India's Scientific Legacy
Jayant V. Narlikar
BOOK REVIEWED - Technology at the Core: Science and Technology with Indira Gandhiby Ashok ParthasarathiPearson Education India: 2008. 348 pp. INR 750The end of the Second World War saw the beginning of decolonization in many countries. Among the nations that became free, India is unique in having a firm science and technology base. This exists because the nation was led by a visionary prime minister, Jawaharlal Nehru, who strongly believed in directing science and technology for the development of the emerging nation. Nehru's dialogue with high-ranking scientists, such as Shanti Swarup Bhatnagar, Homi Bhabha and Daulat Singh Kothari, led to practical solutions for how to achieve it. Another fortunate circumstance was that Nehru had a long tenure of 17 years at the helm, during which India enjoyed political stability.
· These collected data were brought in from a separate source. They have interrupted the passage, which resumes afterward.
First-principles data

We ran r2SCAN+rVV10 on RuO₂(100) grown on CaTiO₃(001) and found that its shortest interfacial contact distance is 1.91 angstrom and its interfacial dipole shift is 1.27 eV.
We ran r2SCAN+rVV10 on I4/mmm VNi3(001) on R-3c AlF3(01-12) and found that its shortest interfacial contact distance is 1.97 angstrom and its interfacial dipole shift is -0.230 eV.
When Hf₅Al₃N(0001) grown on RuGa₂(001) is calculated with r2SCAN+rVV10, the shortest interfacial contact distance is 2.47 angstrom and the interfacial dipole shift is 0.0551 eV.
When TiSi(001) grown on ThNiSn(110) is calculated with r2SCAN+rVV10, the shortest interfacial contact distance is 2.29 angstrom and the interfacial dipole shift is 0.543 eV.
When V₂AlC(0001) grown on AlGa₃N₄(010) [wurtzite (11-20)] is calculated with r2SCAN+rVV10, the shortest interfacial contact distance is 2.17 angstrom and the interfacial dipole shift is 1.44 eV.
When HfIr₃(110) grown on La₂Hf₂O₇(110) is calculated with r2SCAN+rVV10, the shortest interfacial contact distance is 2.01 angstrom and the interfacial dipole shift is 1.11 eV.
When Al(100) grown on YTaO₄(010), coincidence cell 3 is calculated with r2SCAN+rVV10, the shortest interfacial contact distance is 1.91 angstrom and the interfacial dipole shift is 0.764 eV.
When BP(110) grown on Si(100), coincidence cell 3 is calculated with r2SCAN+rVV10, the shortest interfacial contact distance is 2.03 angstrom.
We ran r2SCAN+rVV10 on Pt(111) grown on AlPO₄(0001) and found that its shortest interfacial contact distance is 2.10 angstrom.
We ran r2SCAN+rVV10 on hexagonal C(0001) grown on SrH₂(001) and found that its shortest interfacial contact distance is 3.00 angstrom and its interfacial dipole shift is -0.105 eV.
When InGaZnO₄(112̄0) grown on trigonal SiO₂(101̄0) is calculated with r2SCAN+rVV10, the shortest interfacial contact distance is 1.61 angstrom and the interfacial dipole shift is -3.64 eV.
When Im-3m Ta(110) on P212121 ZnO2H2(001) is calculated with r2SCAN+rVV10, the shortest interfacial contact distance is 2.11 angstrom and the interfacial dipole shift is 0.369 eV.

Simulation summary

Cs8Ga27Sb19 in R3, rhombohedral; r2SCAN+rVV10; calculated density 5.73 g cm⁻³; energy relative to competing phases -60 meV atom⁻¹; cohesive energy per atom 2.98 eV atom⁻¹
LuHfN2 in P4/nmm, tetragonal, nonmagnetic calculation; DFT-r2SCAN; calculated density 12.87 g cm⁻³; cohesive energy per atom 7.06 eV atom⁻¹; density of states at the Fermi level 0.207 per eV per atom
Li4Au2InSn in P4/mmm, tetragonal; DFT-r2SCAN; calculated density 8.30 g cm⁻³; energy relative to competing phases 99 meV atom⁻¹; cohesive energy per atom 2.79 eV atom⁻¹; density of states at the Fermi level 0.28 per eV per atom
Ni2MnS3 in P63/mmc; DFT-r2SCAN; calculated density 4.96 g cm⁻³; energy relative to competing phases 30 meV atom⁻¹; cohesive energy per atom 4.23 eV atom⁻¹
MnSi3P5 in P1; DFT-r2SCAN; calculated density 3.44 g cm⁻³; energy relative to competing phases 106 meV atom⁻¹; cohesive energy per atom 3.96 eV atom⁻¹
Zr6CoSn2 in P-62m, hexagonal; DFT-r2SCAN; calculated density 7.27 g cm⁻³; energy relative to competing phases 0 meV atom⁻¹; cohesive energy per atom 5.49 eV atom⁻¹; density of states at the Fermi level 0.92 per eV per atom
β-CdP2; DFT-r2SCAN; calculated density 4.13 g cm⁻³; energy relative to competing phases -46 meV atom⁻¹; cohesive energy per atom 2.82 eV atom⁻¹ [observed: CdP2 (tetragonal): density 4.19 g/cm³]
Li3Zr3Rh3Sn2Si in Imm2, orthorhombic; r2SCAN+rVV10; calculated density 7.57 g cm⁻³; energy relative to competing phases 33 meV atom⁻¹; cohesive energy per atom 5.16 eV atom⁻¹
TiPtSi in F-43m, cubic; DFT-r2SCAN; calculated density 8.91 g cm⁻³; energy relative to competing phases 12 meV atom⁻¹; cohesive energy per atom 6.07 eV atom⁻¹
Rh2Ga9 in I4/m; DFT-r2SCAN; calculated density 7.27 g cm⁻³; energy relative to competing phases 94 meV atom⁻¹; cohesive energy per atom 3.56 eV atom⁻¹; density of states at the Fermi level 0.37 per eV per atom
VB4 in Pnnm; DFT-r2SCAN; calculated density 4.00 g cm⁻³; cohesive energy per atom 6.21 eV atom⁻¹; density of states at the Fermi level 0.31 per eV per atom
InSb2S4Cl in C2/m; r2SCAN+rVV10; calculated density 4.45 g cm⁻³; energy relative to competing phases -9 meV atom⁻¹; cohesive energy per atom 3.35 eV atom⁻¹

Simulation summary

[DFT-PBEsol] HfZr2Ni3Sn3 (space group Imm2): energy of formation = -0.70 eV/atom
[AM05] Ru3IrO8 (space group P2/m) (remark: doubtful: it includes the strain energy of another functional's geometry): energy of formation = -0.98 eV/atom
[DFT-PBE] ordered Hg0.5Cd0.5Se0.5Te0.125S0.375 (space group Imm2): energy of formation = -0.37 eV/atom
[PET-OMat-S+D3(BJ) (machine-learned potential)] Sc3Al2N5 (space group Immm): energy of formation = -1.77 eV/atom
[DFT-r2SCAN] Al5InN6 (space group C2/m) (remark: doubtful: it includes the strain energy of another functional's geometry): energy of formation = -1.13 eV/atom
[PET-MAD-S 1.6 (machine-learned potential)] SnPtTe4 (space group Imma): energy of formation = -0.28 eV/atom
[DFT-PBEsol] SrBiO2Br (space group Cmcm) (remark: doubtful: it includes the strain energy of another functional's geometry): energy of formation = -2.03 eV/atom
[DFT (LDA)] ordered AlP0.25As0.5Sb0.25 (space group Cm) (remark: doubtful: it includes the strain energy of another functional's geometry): energy of formation = -0.38 eV/atom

{"formula": "GeSi₃C₃Sn", "sg": "Pm", "xc": "WC", "remark": "doubtful: it includes the strain energy of another functional's geometry", "formation energy per atom [eV/atom]": 0.28}
{"formula": "HfZrC2", "sg": "R-3m", "case": "-2% biaxial strain in the (0001) plane", "xc": "PET-MAD-S 1.6 (machine-learned potential)", "remark": "without LO-TO splitting", "top zone-centre optical mode [cm⁻¹]": 690}
{"formula": "CdZn₄O₅", "sg": "R3m", "xc": "PBE", "V/N [Å3/atom]": 13.3}
{"formula": "h-BN", "sg": "P6₃/mmc", "xc": "r²SCAN", "calculated E_g [eV]": 4.11, "lab value": "band gap 6.4 eV (hexagonal, approximate)"}
{"formula": "HfZrTi₂O₈", "sg": "C222", "case": "+3% biaxial strain in the (001) plane", "xc": "PET-MAD-S 1.6 (machine-learned potential)", "V/N [Å3/atom]": 13.1}
{"formula": "Al₃As₂Sb", "sg": "P3m1", "xc": "r²SCAN", "elastic stiffness coefficient c13 [GPa]": 33.83, "elastic stiffness coefficient c33 [GPa]": 138.6, "elastic stiffness coefficient c44 [GPa]": 34.91, "Poisson's ratio (Voigt–Reuss–Hill average)": 0.254, "Vickers hardness predicted by an empirical model [GPa]": 6.006, "longitudinal wave speed c_L in a polycrystal [km s⁻¹]": 5.559}
{"formula": "CsRbCd₂F₆", "sg": "Fm-3m", "xc": "PBE", "cell length a [angstrom]": 9.066, "ρ [g cm⁻³]": 4.967, "average nearest-neighbor distance ⟨d_NN⟩ [angstrom]": 2.454, "minimum first-shell distance around F [angstrom]": 2.266, "longest F bond length in the first coordination shell [angstrom]": 2.266}
{"formula": "zinc-blende FeN", "sg": "F-43m", "xc": "PBEsol", "D(E) averaged from about 0.2 eV below to about 0.2 eV above E_F [states/eV per atom]": 0.643, "avg. Fermi velocity v_F [10⁵ m/s]": 3.715}
{"formula": "HoCo₂Ge", "sg": "Pnma", "xc": "PBE", "remark": "4f levels left out", "calculated gap between occupied and unoccupied bands at the sampled k-points (may overestimate the band gap, reported as 0 below 0.1 eV) [eV]": 0.00}
{"formula": "NiGeC", "sg": "F-43m", "case": "on the lattice of NiSiC", "xc": "PBEsol", "lowest ω_opt(Γ) (< 0 if imaginary) [cm⁻¹]": 215.2}
{"formula": "VPd₂Pb", "sg": "Fm-3m", "xc": "PET-OMat-S (machine-learned potential)", "remark": "not the ground state", "V/N [Å3/atom]": 17.6}
{"formula": "GeSi₂", "sg": "P-3m1", "case": "+2.4% uniaxial strain along [1-100]", "xc": "GFN1-xTB (tight binding)", "lowest ω_opt(Γ) (< 0 if imaginary) [cm⁻¹]": 60.60}
{"formula": "Pb₂ZrNbO₆", "sg": "P4/mmm", "case": "at 10 GPa", "xc": "r²SCAN", "D(E) averaged from about 0.2 eV below to about 0.2 eV above E_F [states/eV per atom]": 0.337}
{"formula": "CuBi₂AlSe₅", "sg": "P3m1", "xc": "rVV10", "calculated E_g [eV]": 0.00}
{"formula": "Sc₂LuAlO₆", "sg": "P-6m2", "case": "at 3 GPa", "xc": "r²SCAN", "electron band mass [m_e]": 0.59}
{"formula": "Heusler MnPd₂Ge", "case": "-1.5% biaxial strain in the (001) plane", "xc": "PBEsol", "ρ [g cm⁻³]": 9.860, "average nearest-neighbor distance ⟨d_NN⟩ [angstrom]": 2.652, "minimum first-shell distance around Pd [angstrom]": 2.652, "longest Pd bond length in the first coordination shell [angstrom]": 2.652, "relative change in the (001) interplanar spacing [%]": 3.045}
First-principles data

[WC] Ni3Au2Zn3 (space group P-4m2), Li substituting for Au (next to 4 Ni and 8 Zn), 12.5% Li (remark: doubtful: the k-mesh, or the interpolation on it, may be too coarse): mean density of states in a window of roughly ±0.4 eV centred on EF = 0.600 states/eV per atom
[LDA] NbNi3 (space group P63/mmc): mean density of states in a window of roughly ±0.4 eV centred on EF = 0.610 states/eV per atom
[r2SCAN] Zr₄NiBi₂ (space group I4/mcm, tetragonal): mean density of states in a window of roughly ±0.4 eV centred on EF = 0.906 states/eV per atom
[HSE03] VCrPd₁₄ (space group P4/mmm, tetragonal), neutral vacancy on the Pd sublattice (v_Pd) (site 4 of 5), 32-atom cell: mean density of states in a window of roughly ±0.4 eV centred on EF = 0.696 states/eV per atom, DOS spin polarization near EF = 37.23 %, maximum local spin moment = 3.442 Bohr magnetons
[PBEsol] La₂Pd₂PAsO₂ (space group P4mm, tetragonal), neutral As-on-P antisite (As_P), 32-atom cell: mean density of states in a window of roughly ±0.4 eV centred on EF = 0.410 states/eV per atom
[BEEF-vdW] La₈P₃NS₃ (space group R3̄m, rhombohedral), Te-on-S substitution (Te_S), 1 in 6: mean density of states in a window of roughly ±0.4 eV centred on EF = 0.669 states/eV per atom
[M11-L] Mg₄Pt₂GaSi (space group P6̄m2, hexagonal): mean density of states in a window of roughly ±0.4 eV centred on EF = 0.172 states/eV per atom
[BEEF-vdW] Sr₂Zn₄InAl₃ (space group P4̄m2, tetragonal), neutral interstitial Al (Alᵢ), 30-atom cell: mean density of states in a window of roughly ±0.4 eV centred on EF = 0.330 states/eV per atom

It is against this background that one should read Technology at the Core. The author's father, the late G. Parthasarathi, was a senior diplomat and close confidant of prime minister Indira Gandhi, Nehru's daughter. And author Ashok Parthasarathi worked for several years in her secretariat, making him eminently qualified to write an account of how she handled issues relating to science and technology. Indeed, in several places he cites instances showing the informality of her interaction with him.
Mrs Gandhi, as she was widely known, succeeded her father two years after his demise, and like him, she had a soft spot for science and technology. "It was Indira Gandhi who brought scientists, engineers and technocrats into policy-making and managerial positions," explains Parthasarathi. Nehru, by contrast, saw them more as laboratory workers and thinkers.
This book focuses on the years 1967 to 1977 and 1980 to 1984, when Mrs Gandhi was in power and when Parthasarathi was able to observe, report on and somewhat influence the events that were important enough for the prime minister's intervention. Since Nehru's time, major science and technology issues in India, such as space and atomic energy, have been handled by the prime minister. Parthasarathi was initially appointed special assistant to Vikram Sarabhai, the Chairman of the Atomic Energy Commission. In 1970 he was moved to the prime minister's secretariat, where his job was administrative in nature but required good scientific knowledge. His varied roles included briefing the prime minister, preparing drafts of her speeches, acquainting her with the progress of meetings - including complaints about bureaucratic delay - and reminding her of previous enabling decisions of the cabinet.
One might imagine that science-related decisions would be taken rationally. That image receives a knock if one reads the accounts in this book. One learns that Sarabhai gave an unrealistic future estimate of nuclear power generation without consulting his second-in-command at the Atomic Energy Commission, Homi Sethna, who had the engineering experience. The Department of Atomic Energy continued to have internal quarrels between engineers and scientists. The book also describes controversies from the Council of Scientific and Industrial Research, with one director-general reportedly victimizing the favoured staff of his predecessor.
There are hints of bigger controversies. When the Indian National Satellite System was being constructed, Mrs Gandhi insisted on finding out who was involved in the tendering procedure. She suspected that one of her senior ministerial colleagues was trying to influence the bids. Advance payments were reportedly sent to suppliers of defence equipment in the United States shortly before the US government was expected to ban the sale of such equipment to India. Parthasarathi also discusses his own role in the investigation of Monkombu Sambasivan Swaminathan, the distinguished agricultural scientist known for developing high-yielding Indian wheat varieties. He describes how Swaminathan was exonerated after being accused of falsifying scientific claims.
Occasionally, there are glimpses reminiscent of the British sitcom Yes Minister, when decisions approved by the cabinet or the prime minister were stalled in the corridors of power. The administration was even divided between the technocrats and those who came through the regular channel of the administrative service. I recall that during my tenure as member of the Science Advisory Council to prime minister Rajiv Gandhi, the exasperated leader once asked the council: "Tell me, how am I to get this recommendation implemented by my administrators?".
Excellent though this account is, there are serious gaps. Important political events such as the war leading to the formation of Bangladesh, the declaration of emergency with draconian powers assumed by Mrs Gandhi, her loss of the post-emergency election, and her return to power nearly three years later are mentioned only fleetingly. How did science and technology, especially the prime minister's secretariat, fare during these traumatic events? Even in a purely scientific context, there is no discussion of the 1974 peaceful nuclear test. How much did the secretariat staff know of it? There is frequent mention of Purshottam Narayan Haksar as an important decision-maker whose views were greatly respected by Mrs Gandhi. Yet there is no discussion of why and how he was sidelined during the state of emergency declared in 1975.
A comparison with a political biography of Mrs Gandhi, such as the one by Inder Malhotra, would make this book seem a somewhat dry and oversimplified account of how she functioned and how she ran science and technology in a big emerging nation. Technology at the Core is eminently readable as an eyewitness account. But it could have been even more so had the political ambience not been filtered out.